What, you might ask, does this have to do with writing?
A couple of weeks ago I sent an excited note to Tanya Whiton, the assistant director of the MFA Program at Pine Manor, telling her about an acceptance I’d received from a well-known literary journal. In my email I expressed not only my shock, but my appreciation to the program and my teachers — Joy Castro, Randall Kenan, Laban Carrick Hill, and Michael Steinberg. (I actually said it a bit less formally than that, something like: “Go Pine Manor! Go Joy! Go Randall! Go Laban! Go Mike!”) Tanya wrote back and congratulated me, and noted that it was unusual for writers to give credit to others when they experienced success.
Maybe those writers haven’t trained in martial arts. When you enter a good dojo, you learn about not only the chief instructor at that school, but also about that instructor’s teachers, and their teachers, and their teachers…tracing the lineage of that style all the way back to the founder of the art. The idea is that without all of those teachers, the current students wouldn’t have an art to learn, or instructors to teach them. They wouldn’t benefit from the knowledge and life lessons that those teachers passed on. My instructor used to travel to China and Brazil to train with some of the oldest, most experienced teachers in the arts that he studied. He often gave those people credit for what he knew and achieved. It’s not that he was downplaying his own talent and hard work — without either (especially the hard work) he wouldn’t have become the unique martial artist he was. But he wouldn’t have had the opportunity to be that at all without the willingness of teachers to pass on what they studied and knew.
Having respect for one’s teachers — and classmates, who we learned from as we trained together — was something that was drilled into us night after night, in every karate class. We bowed to each other and said “Osu, Sensei!” to our instructors, always addressing them with an almost military respect. At the black belt tests each student was given a rose. We were told to hand that rose to someone who had helped us in our journey, such as a parent or a spouse. At my third degree test I handed my flower to my teacher.

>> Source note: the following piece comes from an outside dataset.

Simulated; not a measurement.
{"formula": "Mn3OF5", "space_group": "P-1", "property": "band gap", "method": {"name": "HSE06, without phonons or spin–orbit coupling", "program": "dft", "known_error": "In our tests on 44 magnetic insulators of 3d metals, HSE06 missed the measured gap, mostly an edge of absorption, by 0.7 eV on average, and was usually too wide."}, "notes": ["The least direct gap is taken within one spin.", "HSE06's band edges were sought on its k-mesh, at points where the ground state's bands lie at or near their edges, and where its own levels pointed to a narrower gap. So a place that symmetry doesn't fix is usually taken from those bands, and is only rough.", "Coordinates of k are in the reciprocal axes of the conventional cell.", "The remaining notes are on the crystal's structure and ground state.", "r²SCAN+U can choose the wrong magnetic order, or give one to a crystal that really has none."], "caution": "The crystal's structure or ground state is in some doubt; see the notes after the results.", "structure": {"cell": {"a": 4.797, "b": 5.658, "c": 8.112, "alpha": 87.64, "beta": 89.32, "gamma": 86.64}, "sites": [["Mn", "1a", 0, 0, 0], ["Mn", "1e", 0.5, 0.5, 0], ["Mn", "2i", 0.0004, 0.3363, 0.6637], ["Mn", "2i", 0.4625, 0.8522, 0.6908], ["O", "2i", 0.2871, 0.781, 0.9196], ["F", "2i", 0.1775, 0.9768, 0.2306], ["F", "2i", 0.1898, 0.6418, 0.5697], ["F", "2i", 0.2144, 0.2786, 0.8941], ["F", "2i", 0.315, 0.4696, 0.221], ["F", "2i", 0.3199, 0.1494, 0.549]], "relaxed_in": "r²SCAN+U (U = 1.7 eV on Mn)", "starting_structure": "a calculated one from the Materials Project"}, "values": {"band_gap_eV": 1.6, "gap_type": "indirect", "valence_top_at": "zone-boundary point k = (0.5, 0, 0)", "conduction_bottom_at": "zone-boundary point k = (0, 0, 0.5)", "least_direct_gap_eV": 1.77, "least_direct_gap_at": "near k = (0.11, 0.21, −0.34)", "sizes_of_the_largest_moments_within_atomic_spheres_μB": {"Mn": 4.2}}, "ground_state": {"method": "r²SCAN+U", "program": "dft", "energy_above_hull_meV_per_atom": 42, "band_gap_eV": 0.75, "magnetic_order": "ferrimagnetic"}, "notes_on_the_results": {"notes": ["Both edges belong to the majority spin.", "The remaining notes are on the crystal's structure and ground state.", "Another structure of this formula, one from the Materials Project in space group C2/m, lies 21 meV per atom below the crystal."]}, "run_times": {"this_property": ["HSE06 single point with band energies (18 atoms, 36 k-points, bands at 6 k-points, spin-polarised): 56 s on 16 vCPUs (Intel Xeon)."]}}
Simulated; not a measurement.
{"formula": "NaMoO2(AsO4)", "space_group": "Pca2_1", "property": "spin–orbit splittings at the band edges", "method": {"name": "r²SCAN with spin–orbit coupling", "program": "dft", "known_error": "In our tests on 11 semiconductors with no atom heavier than tellurium, r²SCAN's split-off energies were typically 5% under the measured ones (in Carrier and Wei, arXiv:cond-mat/0403409), while its gaps are usually too narrow, and its spin splittings have had only one test against measurement (Sakano et al., arXiv:1205.3005)."}, "notes": ["The bands, and so the gap, were made self-consistent with spin–orbit coupling, with no atom moved.", "Coordinates of k are in the reciprocal axes of the conventional cell.", "The remaining notes are on the crystal's structure and ground state.", "In a wide-gap oxide of Ti, V, Nb, Ta, Mo or W, the gap in r²SCAN is typically 0 to 15% below the measured edge of absorption, by our tests."], "structure": {"cell": {"a": 15.149, "b": 6.555, "c": 10.07}, "sites": [["Na", "4a", 0.0567, 0.2376, 0], ["Na", "4a", 0.1905, 0.7263, 0.0339], ["Mo", "4a", 0.1007, 0.4871, 0.337], ["Mo", "4a", 0.1485, 0.9836, 0.7026], ["As", "4a", 0.1035, 0.4903, 0.6792], ["As", "4a", 0.1463, 0.9834, 0.3596], ["O", "4a", 0.0453, 0.4988, 0.5392], ["O", "4a", 0.0412, 0.4984, 0.817], ["O", "4a", 0.0459, 0.9581, 0.634], ["O", "4a", 0.0719, 0.7901, 0.3478], ["O", "4a", 0.0817, 0.1962, 0.358], ["O", "4a", 0.1215, 0.4811, 0.1692], ["O", "4a", 0.1273, 0.9786, 0.8702], ["O", "4a", 0.167, 0.2764, 0.6854], ["O", "4a", 0.1783, 0.6835, 0.6881], ["O", "4a", 0.2032, 0.5182, 0.4046], ["O", "4a", 0.204, 0.9756, 0.5002], ["O", "4a", 0.2095, 0.9792, 0.2229]], "relaxed_in": "r²SCAN", "starting_structure": "a calculated one from the Materials Project"}, "values": {"r²SCAN_gap_without_the_coupling_eV": 3.03, "r²SCAN_gap_with_the_coupling_eV": 3.02, "valence_top_at": "Γ", "conduction_bottom_at": "zone-boundary point k = (0, 0.5, 0)", "valence_spin_splitting_meV": 0, "valence_spin_splitting_coefficient_α_eV_Å": "under 0.05", "conduction_spin_splitting_meV": 0, "conduction_spin_splitting_coefficient_α_eV_Å": "under 0.05"}, "ground_state": {"method": "r²SCAN", "program": "dft", "energy_above_hull_meV_per_atom": 0, "magnetic_order": "none"}, "notes_on_the_results": {"notes": ["Without the coupling, neither edge is a threefold level that lies clear of the other bands, so no split-off energy is given.", "Spins at the valence edge: the band's two branches lie within 1 meV of each other. Near Γ they have no splitting that is linear in k, or one with a coefficient under 0.05 eV Å.", "Spins at the conduction edge: the band's two branches lie within 1 meV of each other. Near the zone-boundary point k = (0, 0.5, 0) they have no splitting that is linear in k, or one with a coefficient under 0.05 eV Å. The fit gives about 0.018, which is too small to be resolved here."]}, "run_times": {"this_property": ["r²SCAN+SOC single point with band energies (72 atoms, 12 k-points, with a search for the band edges over many further k-points): 13 min on 16 vCPUs (Intel Xeon)."]}}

Maybe I’m old-fashioned, or weird, or have so much martial arts philosophy drilled (literally) into my brain that I take the lesson about teachers too far when it comes to writing. Three of the teachers I had at Pine Manor were actually within a few years of my own age — they’re just people, right? Although known in literary circles, they’re not famous, for the most part (Dennis Lehane teaches at Pine Manor, but he wasn’t my teacher — although I did sit next to him at lunch once and managed, in my terror, to say and eat absolutely nothing), and they didn’t hand me any kind of magic bullet. They just have been at the writing game much longer, are more educated and experienced when it comes to craft and literature, and are more heavily published (well, okay, they are also, without exception, dauntingly talented).

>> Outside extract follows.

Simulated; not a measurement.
{"formula": "Ag4Sb3S8", "space_group": "R-3m", "property": "plasma frequency and Fermi velocity", "method": {"name": "r²SCAN", "program": "The DFT code and BoltzTraP2 26.3.1", "known_error": "In our tests on 28 metals, its plasma frequencies missed the measured ones by 13% in the median and were mostly too high, most of all in the magnets Fe and FeSn, at 1.7 and 2.6 times the measured."}, "notes": ["BoltzTraP2 interpolated the bands from 489 irreducible k-points. The sums over the Fermi surface are at 300 K, without spin–orbit coupling. The plasma frequency is Drude's, unscreened. All electrons are taken to have one mean free path λ, which isn't calculated. Correlations that make electrons heavier are left out."], "values": {"plasma_frequency_eV": 2.44, "rms_fermi_velocity_1e5_m_per_s": 2.64, "resistivity_times_mean_free_path_1e-16_ohm_m2": 23.2, "lowest_plasma_frequency_eV": 2.28, "highest_plasma_frequency_eV": 2.52, "resistivity_times_mean_free_path_along_best_axis_1e-16_ohm_m2": 21.8, "resistivity_times_mean_free_path_along_worst_axis_1e-16_ohm_m2": 26.7}, "structure": {"cell": {"a": 7.645, "c": 20.037}, "sites": [["Ag", "3a", 0, 0, 0], ["Ag", "3b", 0, 0, 0.5], ["Ag", "6c", 0, 0, 0.363], ["Sb", "9d", 0.5, 0, 0.5], ["S", "6c", 0, 0, 0.2428], ["S", "18h", 0.1587, 0.8413, 0.0874]], "relaxed_in": "r²SCAN", "starting_structure": "a calculated one from the Alexandria database"}, "ground_state": {"method": "r²SCAN", "program": "dft", "energy_above_hull_meV_per_atom": 106, "magnetic_order": "none"}, "notes_on_the_results": {"notes": ["The plasma frequency is 2.52 eV in the ab plane and 2.28 along c, with a root mean square of 2.44. On their own k-mesh, these sums have 0.74 states per eV and atom at the Fermi level.", "The resistivity times λ is 21.8 × 10⁻¹⁶ Ω m² in the ab plane and 26.7 along c, with a harmonic mean of 23.2."]}, "run_times": {"this_property": ["r²SCAN single point with band energies, 7 runs (15 atoms, 5×5×5 k-mesh): from 9 s (bands at 32 k-points) to 29 s (bands at 489 k-points) on 16 vCPUs, summing to 2.1 min.", "BoltzTraP2, band interpolation and Boltzmann transport, 4 runs (15 atoms, 4 bands): from 3 s (32 irreducible k-points) to 3 s (489 irreducible k-points) on 4 vCPUs (AMD EPYC), summing to 12 s.", "Together these used 34 vCPU-minutes."]}}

But for me, there is more to the teacher-student thing than all of that. Each of my teachers atgave something of themselves and their skill, and was invested in my improvement and success as a writer. Each saw me through tough moments in my MFA journey — despair after tough workshops, passive phrasing in my texts, boring verbs, my first rejection letters. They talked me through roadblocks they probably talk students through year after year, but never made me feel silly or redundant or unworthy. Instead, they chose to encourage me.
So I maintain a certain sense of appreciation, something I think never hurts in life. Go ahead, call me a nerd. But before you do, remember — I have a mean round kick.